Make This:

Perfume Filled Locket

There are so many new and vintage lockets in the world, and a great way to fill them is with solid perfume! When you make the perfume yourself you know exactly what ingredients go in and you can create your own custom fragrances. I love the versatility of this project – wear the necklace, wear the perfume or wear both!

Supplies:

– a locket – new or vintage will work, and a larger locket will be easier to fill
– beeswax – pastilles or granulated is best, otherwise be ready to grate some off of a block
– petroleum jelly
– essential oils and/or cosmetic grade fragrance oil (be careful to read the label as candle fragrances can irritate your skin)
– an eye dropper for fragrance
– a few measuring spoons
– a toothpick or something similar for stirring
– a small metal container to melt things in
– a candle warmer or double boiler
– heat proof glove or tongs to handle the heated metal
– a small tin or other container (optional) for any extra perfume

 

Most solid perfume recipes use sweet almond, jojoba or vitamin E oil instead of petroleum jelly. That’s great if the perfume is going to spend it’s time on a makeup table, but since you’ll be wearing the locket I’ve replaced the oil with something that is solid at room temperature. You wouldn’t want your perfume to melt while you’re wearing the necklace!

 

The recipe is:

1 tablespoon beeswax
1/2 tablespoon petroleum jelly
a few drops of fragrance

Place your beeswax and petroleum jelly into your container and start melting it.

 

*WARNING* Melted wax is hot and flammable. NEVER leave melting wax unattended. If it starts on fire use baking soda to put it out, not water. I use a candle warmer because it’s designed to keep the wax in the right temperature range. Well attended wax is quite safe, otherwise it wouldn’t be sold as candles.

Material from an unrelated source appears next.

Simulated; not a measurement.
{"formula": "Sc2S3", "space_group": "C2/m", "property": "point defect", "of": {"defect": "P on S's site", "site": ["S", "8j", 0.2487, 0.338, 0.7595]}, "method": {"name": "HSE06 supercell at one k-point, with the atoms held where r²SCAN left them after a search in PBEsol, and corrected for its size", "program": "VASP 6.6.1, with our DFT code for the band gap and the permittivities, and pydefect 0.10.1 for the correction"}, "notes": ["VASP then ran HSE06 on six of the defect's structures and on the perfect cell, with the atoms held. Those are the states that were stable in r²SCAN or might become so, and the hybrid hasn't tested any other charge. The valence-band top is the perfect cell's highest level, moved by r²SCAN's step from its k-point to the true top, and the gap of 1.9 eV is HSE06's by our DFT code.", "Only the nearest neighbours are listed, so longer bonds may be left out.", "The remaining notes are on the crystal's structure and ground state.", "The gap in r²SCAN is typically 20 to 30% too narrow, by our tests."], "caution": "Some of these results are doubtful; see the notes after them.", "values": {"host_band_gap_eV": 1.92, "stable_charges": null, "transition_levels": [{"charges": "+3/+1", "above_valence_band_eV": null, "below_conduction_band_eV": null}, {"charges": "+1/0", "above_valence_band_eV": null, "below_conduction_band_eV": null}, {"charges": "0/-1", "above_valence_band_eV": 0.81, "below_conduction_band_eV": 1.11}]}, "structure": {"cell": {"a": 6.404, "b": 11.076, "c": 6.37, "beta": 109.55}, "sites": [["Sc", "2a", 0, 0, 0], ["Sc", "2d", 0, 0.5, 0.5], ["Sc", "4g", 0, 0.3328, 0], ["S", "4i", 0.2622, 0, 0.7556], ["S", "8j", 0.2487, 0.338, 0.7595]], "relaxed_in": "r²SCAN", "starting_structure": "a calculated one from the Materials Project"}, "ground_state": {"method": "r²SCAN", "program": "our DFT code", "energy_above_hull_meV_per_atom": 0, "magnetic_order": "none"}, "notes_on_the_results": {"notes": ["Charges from +3 to −1 were calculated, in a supercell of 50 atoms whose images lie 10.4 Å apart. There, at one mean-value k-point, away from Γ, VASP relaxed 20 defect structures with PBEsol, and then, with r²SCAN, the best at each charge that the defect held. A relaxation stops, often at its first step in the second functional, once it is predicted to gain under 4 meV more in the first or 8 meV in the second, and that gain is counted. One that runs out of steps may have up to 50 meV left. The size correction (after Kumagai and Oba) uses a static permittivity of 20 to 22 by axis. Of two sites it is on the one that is lowest at a charge of −1, by 0.09 eV in PBEsol. Its other charges were started only there, and on another site its levels may differ.", "The study in r²SCAN has these doubts. The closed shell at a charge of +1 came out unstable beside a stable open one, from whose structure it wasn't started. So a lower form or spin of it may have been missed, and its energy and levels aren't settled. That charge may be the lowest in mid-gap, so the energy there isn't settled. The hybrid ran only on its structures, so a level beside a charge of +1 isn't settled here either.", "As the Fermi level rises through the gap, the defect's charge seems to go from +3 to +1, then 0, then −1. (+3/+1) isn't settled, and came out 0.65 eV above the valence-band top and 1.26 eV below the conduction-band bottom. It takes more than one electron at once (negative U), and there the charge +2 lies 0.12 eV higher. (+1/0) isn't settled, and came out 0.66 eV above the valence-band top and 1.26 eV below the conduction-band bottom. (0/−1) lies 0.81 eV above the valence-band top and 1.11 eV below the conduction-band bottom.", "Counting from the valence-band top, the study from r²SCAN's energies, in the same gap, has (+3/0) at 0.52 eV; (0/−1) at 0.74 eV. Not all of that study's levels are settled.", "At a charge of −1, it has 4 Sc at 2.52 to 2.56 Å, where S had 4 Sc at 2.55 to 2.62 Å. At a charge of 0, with one unpaired electron and 58% of the atoms' spin on one P, it has 4 Sc at 2.60 to 2.66 Å, where S had 4 Sc at 2.55 to 2.62 Å. At a charge of +1, it has 1 S at 2.25 Å and 3 Sc at 2.53 to 2.72 Å, where S had 4 Sc at 2.55 to 2.62 Å (of which 1 Sc is now 3.22 Å away), and lies 0.6 Å off the site, and one S atom has moved 0.7 Å towards the defect's site. At a charge of +3, it has 2 S at 2.14 Å and 2 Sc at 2.50 to 2.72 Å, where S had 4 Sc at 2.55 to 2.62 Å (of which 2 Sc are now 3.72 to 4.03 Å away), and lies 1.8 Å off the site, and one Sc atom has moved 1.1 Å away from the defect's site.", "Another form of this crystal is 4 meV per atom lower, so this one may be unstable to a distortion that this supercell can't hold."], "on_the_method": {"known_error": "Only two deep acceptors' levels were checked, which were 0.06 and 0.13 eV deeper than measured."}}, "run_times": {"this_property": ["Our DFT code, r²SCAN single point (10 atoms, 36 k-points): 8 s on 4 vCPUs (AMD EPYC).", "Our DFT code, HSE06 single point with band energies (10 atoms, 80 k-points, bands at 2 k-points): 86 s on 16 vCPUs (AMD EPYC).", "Our DFT code, r²SCAN single point with band energies (10 atoms, 100 k-points, bands at 4 k-points): 8 s on 4 vCPUs (AMD EPYC).", "Our DFT code, r²SCAN DFPT Γ-point phonons, permittivity and Born charges with their ground state (10 atoms, 80 k-points, further k-points of its own for the field's response): 44 s on 16 vCPUs (AMD EPYC).", "pydefect, finite-size charge corrections, 33 runs: 2 to 4 s each on 4 vCPUs (AMD EPYC), summing to 80 s.", "Its runs, timed or not, include those on the perfect crystal, and the semilocal search for the defect's structures."]}}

Once it melts together completely mix in your fragrance oil. Keep in mind that this will be less than a foot from the nose of the person wearing it. Keep adding drops until you like it. If you’re making a gift and unsure what the recipient likes it’s a good idea to start with a floral, then add in a little bit of either a citrus or spicy note. That will result in a fairly classic fragrance profile. For my locket I used 8 drops of Amyris – it’s in the pine family, but it’s doesn’t smell like a cleaning product. The nicest thing about it is that it always smells a bit like I’m walking through a forest when I wear it!

My locket didn’t open all the way flat, so I held it with one hand and filled one side – under filled is better than over, I ended up scraping a bit of this away to make it close. Hold the locket until the perfume sets. It will only take a minute or two. Then hold the locket tipped the other way and fill the other side.

This recipe is probably enough to fill a few lockets. You can also pour extra into a small tin, that way you (or your lucky gift recipient!) can refill the locket as they use the perfume.